## What the exercise asks
Scan the entries below. Return every line that includes "tetragonal".

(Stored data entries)

DFT results

- HoRuGa3 (Pm-3m, cubic): r²SCAN (remark: 4f levels left out) computed bandgap energy 0.0 eV
- NaAcS2 (I4_1/amd, tetragonal): HSE06 computed bandgap energy 3.7 eV
- MgHg4Te5 (I-4, tetragonal): evGW0 computed bandgap energy 0.7 eV
- SrPd4As2 (P4_2/mnm, tetragonal): r²SCAN computed bandgap energy 0.0 eV
- Zn2TeS (I-42d): HSEsol computed bandgap energy 2.5 eV [measured: ZnS0.5Te0.5 (alloy): band gap 2.36 eV]
- CaBe2As2 (P-3m1): DD-r²SCANH with spin-orbit coupling computed bandgap energy 1.4 eV
- Ag2BiO3 (Pnn2): HSE06 computed bandgap energy 1.8 eV [measured: band gap 1.25 eV (orthorhombic Pnn2, ceramic, spectroscopic ellipsometry)]
- La4O4S3 (Amm2, orthorhombic): HSE06 computed bandgap energy 3.4 eV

[BEEF-vdW] tetragonal PtAu4(1 0 1) surface (I4/m, no. 87), 10.3 Å thick film (remark: doubtful: it includes the strain energy of another functional's geometry): specific surface energy = 1.02 J/m²
[HSE06+D3(BJ)] orthorhombic LuSBr (Pmmn, no. 59), neutral H interstitial defect, 24-atom supercell: calculated largest spacing between adjacent energy levels near the Fermi level = 1.473 eV, calculated energy gap between occupied and unoccupied states = 1.439 eV, total spin moment m_s of the cell = 1 μB, maximum site-projected spin moment = 0.416 μB
[r2SCAN+SOC] hexagonal Hf4ZnAlN2(11-20) surface (P-6m2, no. 187), 8.0 Å thick film: density of states N(E) averaged over approximately E_F ± 0.2 eV = 0.534 states/eV per atom
[BLYP] RuIr2Co (I-4m2), Ag substituting for Ir (site 1 of 2), 1 in 16 (remark: doubtful): maximum site-projected spin moment = 0.069 μB
[sX-LDA] hexagonal SrTe (strontium telluride) (P63/mmc, no. 194): calculated minimum direct band gap = 2.456 eV [measured: SrTe (Fm-3m): smallest direct gap 3.6 eV (optical spectroscopy)]
[HSE06] monoclinic AuCu7Sn8 (P2/m, no. 10), As replacing Sn (site 3 of 3), 1 of 16 replaced: density of states N(E) averaged over approximately E_F ± 0.4 eV = 0.290 states/eV per atom
[PET-OMat-S (machine-learned potential)] tetragonal NbAu4(1 0 0) surface (I4/m, no. 87), 9.6 Å thick film: specific surface energy = 1.48 J/m²
[vdW-DF-cx] trigonal GeSiC (P-3m1, no. 164), neutral C vacancy, 24-atom supercell: density of states N(E) averaged over approximately E_F ± 0.4 eV = 0.167 states/eV per atom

## Exercise output
- NaAcS2 (I4_1/amd, tetragonal): HSE06 computed bandgap energy 3.7 eV
- MgHg4Te5 (I-4, tetragonal): evGW0 computed bandgap energy 0.7 eV
- SrPd4As2 (P4_2/mnm, tetragonal): r²SCAN computed bandgap energy 0.0 eV
[BEEF-vdW] tetragonal PtAu4(1 0 1) surface (I4/m, no. 87), 10.3 Å thick film (remark: doubtful: it includes the strain energy of another functional's geometry): specific surface energy = 1.02 J/m²
[PET-OMat-S (machine-learned potential)] tetragonal NbAu4(1 0 0) surface (I4/m, no. 87), 9.6 Å thick film: specific surface energy = 1.48 J/m²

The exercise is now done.